**What you should do**
With no line omitted, restate the records below exactly as they appear.

*-*-*

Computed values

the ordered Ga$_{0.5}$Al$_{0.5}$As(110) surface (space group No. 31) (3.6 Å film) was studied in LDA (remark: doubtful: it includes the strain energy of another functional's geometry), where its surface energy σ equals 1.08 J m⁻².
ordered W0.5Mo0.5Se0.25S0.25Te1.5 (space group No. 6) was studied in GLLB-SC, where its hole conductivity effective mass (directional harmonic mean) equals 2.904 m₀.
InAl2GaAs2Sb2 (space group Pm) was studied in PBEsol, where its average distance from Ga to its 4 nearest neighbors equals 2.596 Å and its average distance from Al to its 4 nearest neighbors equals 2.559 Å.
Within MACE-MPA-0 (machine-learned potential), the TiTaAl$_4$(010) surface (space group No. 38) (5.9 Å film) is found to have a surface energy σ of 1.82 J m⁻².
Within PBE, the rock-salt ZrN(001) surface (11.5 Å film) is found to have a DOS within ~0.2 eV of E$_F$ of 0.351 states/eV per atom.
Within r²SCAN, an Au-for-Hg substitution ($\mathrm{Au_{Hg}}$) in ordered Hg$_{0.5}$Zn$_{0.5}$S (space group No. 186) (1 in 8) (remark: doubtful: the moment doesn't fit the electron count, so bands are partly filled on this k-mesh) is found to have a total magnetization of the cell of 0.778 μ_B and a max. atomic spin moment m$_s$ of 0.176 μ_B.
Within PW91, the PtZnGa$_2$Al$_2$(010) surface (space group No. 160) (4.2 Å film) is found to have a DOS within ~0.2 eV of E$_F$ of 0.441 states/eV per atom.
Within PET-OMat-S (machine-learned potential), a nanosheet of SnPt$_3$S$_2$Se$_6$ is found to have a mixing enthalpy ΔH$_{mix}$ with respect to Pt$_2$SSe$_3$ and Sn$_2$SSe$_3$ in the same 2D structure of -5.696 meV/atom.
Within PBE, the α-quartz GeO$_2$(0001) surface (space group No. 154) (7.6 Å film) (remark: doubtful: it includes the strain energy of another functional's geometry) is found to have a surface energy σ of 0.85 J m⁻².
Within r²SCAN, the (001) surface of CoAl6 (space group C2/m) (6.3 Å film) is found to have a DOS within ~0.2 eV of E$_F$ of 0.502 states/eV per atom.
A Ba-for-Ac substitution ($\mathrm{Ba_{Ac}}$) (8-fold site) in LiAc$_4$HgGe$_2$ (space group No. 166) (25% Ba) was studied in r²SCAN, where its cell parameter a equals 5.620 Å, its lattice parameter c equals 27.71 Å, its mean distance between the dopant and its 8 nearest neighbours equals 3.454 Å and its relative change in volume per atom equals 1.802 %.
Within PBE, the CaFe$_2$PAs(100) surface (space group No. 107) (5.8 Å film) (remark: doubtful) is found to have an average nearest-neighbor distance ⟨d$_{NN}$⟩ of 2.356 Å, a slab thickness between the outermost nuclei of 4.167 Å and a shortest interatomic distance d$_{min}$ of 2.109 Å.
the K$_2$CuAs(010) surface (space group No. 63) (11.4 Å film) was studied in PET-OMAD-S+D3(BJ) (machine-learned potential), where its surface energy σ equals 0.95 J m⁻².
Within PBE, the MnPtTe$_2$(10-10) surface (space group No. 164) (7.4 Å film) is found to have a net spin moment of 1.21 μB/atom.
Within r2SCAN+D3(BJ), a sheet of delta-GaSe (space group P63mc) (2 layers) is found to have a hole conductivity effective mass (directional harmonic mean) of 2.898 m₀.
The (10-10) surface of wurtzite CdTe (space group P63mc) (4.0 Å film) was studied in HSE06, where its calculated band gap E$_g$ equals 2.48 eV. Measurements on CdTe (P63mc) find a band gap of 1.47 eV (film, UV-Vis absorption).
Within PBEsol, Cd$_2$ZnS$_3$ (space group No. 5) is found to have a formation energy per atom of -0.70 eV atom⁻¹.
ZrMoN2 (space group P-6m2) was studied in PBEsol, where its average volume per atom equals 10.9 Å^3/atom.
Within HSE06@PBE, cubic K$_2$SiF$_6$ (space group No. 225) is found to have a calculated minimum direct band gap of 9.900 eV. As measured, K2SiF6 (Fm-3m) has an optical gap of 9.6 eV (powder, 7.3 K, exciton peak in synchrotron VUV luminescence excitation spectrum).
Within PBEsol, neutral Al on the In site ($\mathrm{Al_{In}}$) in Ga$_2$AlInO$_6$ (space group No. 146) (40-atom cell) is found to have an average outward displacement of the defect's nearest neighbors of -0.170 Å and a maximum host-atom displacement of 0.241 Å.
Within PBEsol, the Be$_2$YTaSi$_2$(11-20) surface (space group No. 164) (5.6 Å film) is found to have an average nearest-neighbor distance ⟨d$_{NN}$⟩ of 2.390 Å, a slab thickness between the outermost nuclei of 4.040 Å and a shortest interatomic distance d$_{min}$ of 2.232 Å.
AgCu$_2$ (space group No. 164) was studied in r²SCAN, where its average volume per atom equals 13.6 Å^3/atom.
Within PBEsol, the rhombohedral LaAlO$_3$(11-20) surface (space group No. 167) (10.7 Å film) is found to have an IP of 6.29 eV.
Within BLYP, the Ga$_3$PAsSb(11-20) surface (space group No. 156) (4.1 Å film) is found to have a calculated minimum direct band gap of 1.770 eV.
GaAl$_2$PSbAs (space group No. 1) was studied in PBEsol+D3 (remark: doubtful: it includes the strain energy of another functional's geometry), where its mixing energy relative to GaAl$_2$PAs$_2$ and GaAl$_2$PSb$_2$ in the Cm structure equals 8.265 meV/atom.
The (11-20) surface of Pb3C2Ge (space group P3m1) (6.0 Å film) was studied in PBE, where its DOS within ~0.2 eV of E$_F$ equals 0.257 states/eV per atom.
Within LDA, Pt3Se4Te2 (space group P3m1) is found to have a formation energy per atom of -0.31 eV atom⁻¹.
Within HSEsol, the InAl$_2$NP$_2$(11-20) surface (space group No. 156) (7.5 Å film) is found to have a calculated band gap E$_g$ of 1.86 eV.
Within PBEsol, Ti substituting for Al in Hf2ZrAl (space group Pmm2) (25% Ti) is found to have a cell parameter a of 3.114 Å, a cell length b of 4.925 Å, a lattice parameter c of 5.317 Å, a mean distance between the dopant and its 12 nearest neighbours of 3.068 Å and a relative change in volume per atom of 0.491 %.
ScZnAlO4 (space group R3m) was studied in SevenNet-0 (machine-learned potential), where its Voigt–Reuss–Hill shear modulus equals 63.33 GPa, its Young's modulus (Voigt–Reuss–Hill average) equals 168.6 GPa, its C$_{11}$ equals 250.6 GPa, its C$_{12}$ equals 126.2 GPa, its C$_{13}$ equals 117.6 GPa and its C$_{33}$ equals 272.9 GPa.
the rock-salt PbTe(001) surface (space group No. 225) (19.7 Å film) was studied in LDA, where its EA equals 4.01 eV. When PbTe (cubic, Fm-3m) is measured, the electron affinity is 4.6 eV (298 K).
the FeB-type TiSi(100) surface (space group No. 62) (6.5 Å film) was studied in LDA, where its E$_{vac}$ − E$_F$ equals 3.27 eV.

*-*-*

**Expected output**
Computed values

the ordered Ga$_{0.5}$Al$_{0.5}$As(110) surface (space group No. 31) (3.6 Å film) was studied in LDA (remark: doubtful: it includes the strain energy of another functional's geometry), where its surface energy σ equals 1.08 J m⁻².
ordered W0.5Mo0.5Se0.25S0.25Te1.5 (space group No. 6) was studied in GLLB-SC, where its hole conductivity effective mass (directional harmonic mean) equals 2.904 m₀.
InAl2GaAs2Sb2 (space group Pm) was studied in PBEsol, where its average distance from Ga to its 4 nearest neighbors equals 2.596 Å and its average distance from Al to its 4 nearest neighbors equals 2.559 Å.
Within MACE-MPA-0 (machine-learned potential), the TiTaAl$_4$(010) surface (space group No. 38) (5.9 Å film) is found to have a surface energy σ of 1.82 J m⁻².
Within PBE, the rock-salt ZrN(001) surface (11.5 Å film) is found to have a DOS within ~0.2 eV of E$_F$ of 0.351 states/eV per atom.
Within r²SCAN, an Au-for-Hg substitution ($\mathrm{Au_{Hg}}$) in ordered Hg$_{0.5}$Zn$_{0.5}$S (space group No. 186) (1 in 8) (remark: doubtful: the moment doesn't fit the electron count, so bands are partly filled on this k-mesh) is found to have a total magnetization of the cell of 0.778 μ_B and a max. atomic spin moment m$_s$ of 0.176 μ_B.
Within PW91, the PtZnGa$_2$Al$_2$(010) surface (space group No. 160) (4.2 Å film) is found to have a DOS within ~0.2 eV of E$_F$ of 0.441 states/eV per atom.
Within PET-OMat-S (machine-learned potential), a nanosheet of SnPt$_3$S$_2$Se$_6$ is found to have a mixing enthalpy ΔH$_{mix}$ with respect to Pt$_2$SSe$_3$ and Sn$_2$SSe$_3$ in the same 2D structure of -5.696 meV/atom.
Within PBE, the α-quartz GeO$_2$(0001) surface (space group No. 154) (7.6 Å film) (remark: doubtful: it includes the strain energy of another functional's geometry) is found to have a surface energy σ of 0.85 J m⁻².
Within r²SCAN, the (001) surface of CoAl6 (space group C2/m) (6.3 Å film) is found to have a DOS within ~0.2 eV of E$_F$ of 0.502 states/eV per atom.
A Ba-for-Ac substitution ($\mathrm{Ba_{Ac}}$) (8-fold site) in LiAc$_4$HgGe$_2$ (space group No. 166) (25% Ba) was studied in r²SCAN, where its cell parameter a equals 5.620 Å, its lattice parameter c equals 27.71 Å, its mean distance between the dopant and its 8 nearest neighbours equals 3.454 Å and its relative change in volume per atom equals 1.802 %.
Within PBE, the CaFe$_2$PAs(100) surface (space group No. 107) (5.8 Å film) (remark: doubtful) is found to have an average nearest-neighbor distance ⟨d$_{NN}$⟩ of 2.356 Å, a slab thickness between the outermost nuclei of 4.167 Å and a shortest interatomic distance d$_{min}$ of 2.109 Å.
the K$_2$CuAs(010) surface (space group No. 63) (11.4 Å film) was studied in PET-OMAD-S+D3(BJ) (machine-learned potential), where its surface energy σ equals 0.95 J m⁻².
Within PBE, the MnPtTe$_2$(10-10) surface (space group No. 164) (7.4 Å film) is found to have a net spin moment of 1.21 μB/atom.
Within r2SCAN+D3(BJ), a sheet of delta-GaSe (space group P63mc) (2 layers) is found to have a hole conductivity effective mass (directional harmonic mean) of 2.898 m₀.
The (10-10) surface of wurtzite CdTe (space group P63mc) (4.0 Å film) was studied in HSE06, where its calculated band gap E$_g$ equals 2.48 eV. Measurements on CdTe (P63mc) find a band gap of 1.47 eV (film, UV-Vis absorption).
Within PBEsol, Cd$_2$ZnS$_3$ (space group No. 5) is found to have a formation energy per atom of -0.70 eV atom⁻¹.
ZrMoN2 (space group P-6m2) was studied in PBEsol, where its average volume per atom equals 10.9 Å^3/atom.
Within HSE06@PBE, cubic K$_2$SiF$_6$ (space group No. 225) is found to have a calculated minimum direct band gap of 9.900 eV. As measured, K2SiF6 (Fm-3m) has an optical gap of 9.6 eV (powder, 7.3 K, exciton peak in synchrotron VUV luminescence excitation spectrum).
Within PBEsol, neutral Al on the In site ($\mathrm{Al_{In}}$) in Ga$_2$AlInO$_6$ (space group No. 146) (40-atom cell) is found to have an average outward displacement of the defect's nearest neighbors of -0.170 Å and a maximum host-atom displacement of 0.241 Å.
Within PBEsol, the Be$_2$YTaSi$_2$(11-20) surface (space group No. 164) (5.6 Å film) is found to have an average nearest-neighbor distance ⟨d$_{NN}$⟩ of 2.390 Å, a slab thickness between the outermost nuclei of 4.040 Å and a shortest interatomic distance d$_{min}$ of 2.232 Å.
AgCu$_2$ (space group No. 164) was studied in r²SCAN, where its average volume per atom equals 13.6 Å^3/atom.
Within PBEsol, the rhombohedral LaAlO$_3$(11-20) surface (space group No. 167) (10.7 Å film) is found to have an IP of 6.29 eV.
Within BLYP, the Ga$_3$PAsSb(11-20) surface (space group No. 156) (4.1 Å film) is found to have a calculated minimum direct band gap of 1.770 eV.
GaAl$_2$PSbAs (space group No. 1) was studied in PBEsol+D3 (remark: doubtful: it includes the strain energy of another functional's geometry), where its mixing energy relative to GaAl$_2$PAs$_2$ and GaAl$_2$PSb$_2$ in the Cm structure equals 8.265 meV/atom.
The (11-20) surface of Pb3C2Ge (space group P3m1) (6.0 Å film) was studied in PBE, where its DOS within ~0.2 eV of E$_F$ equals 0.257 states/eV per atom.
Within LDA, Pt3Se4Te2 (space group P3m1) is found to have a formation energy per atom of -0.31 eV atom⁻¹.
Within HSEsol, the InAl$_2$NP$_2$(11-20) surface (space group No. 156) (7.5 Å film) is found to have a calculated band gap E$_g$ of 1.86 eV.
Within PBEsol, Ti substituting for Al in Hf2ZrAl (space group Pmm2) (25% Ti) is found to have a cell parameter a of 3.114 Å, a cell length b of 4.925 Å, a lattice parameter c of 5.317 Å, a mean distance between the dopant and its 12 nearest neighbours of 3.068 Å and a relative change in volume per atom of 0.491 %.
ScZnAlO4 (space group R3m) was studied in SevenNet-0 (machine-learned potential), where its Voigt–Reuss–Hill shear modulus equals 63.33 GPa, its Young's modulus (Voigt–Reuss–Hill average) equals 168.6 GPa, its C$_{11}$ equals 250.6 GPa, its C$_{12}$ equals 126.2 GPa, its C$_{13}$ equals 117.6 GPa and its C$_{33}$ equals 272.9 GPa.
the rock-salt PbTe(001) surface (space group No. 225) (19.7 Å film) was studied in LDA, where its EA equals 4.01 eV. When PbTe (cubic, Fm-3m) is measured, the electron affinity is 4.6 eV (298 K).
the FeB-type TiSi(100) surface (space group No. 62) (6.5 Å film) was studied in LDA, where its E$_{vac}$ − E$_F$ equals 3.27 eV.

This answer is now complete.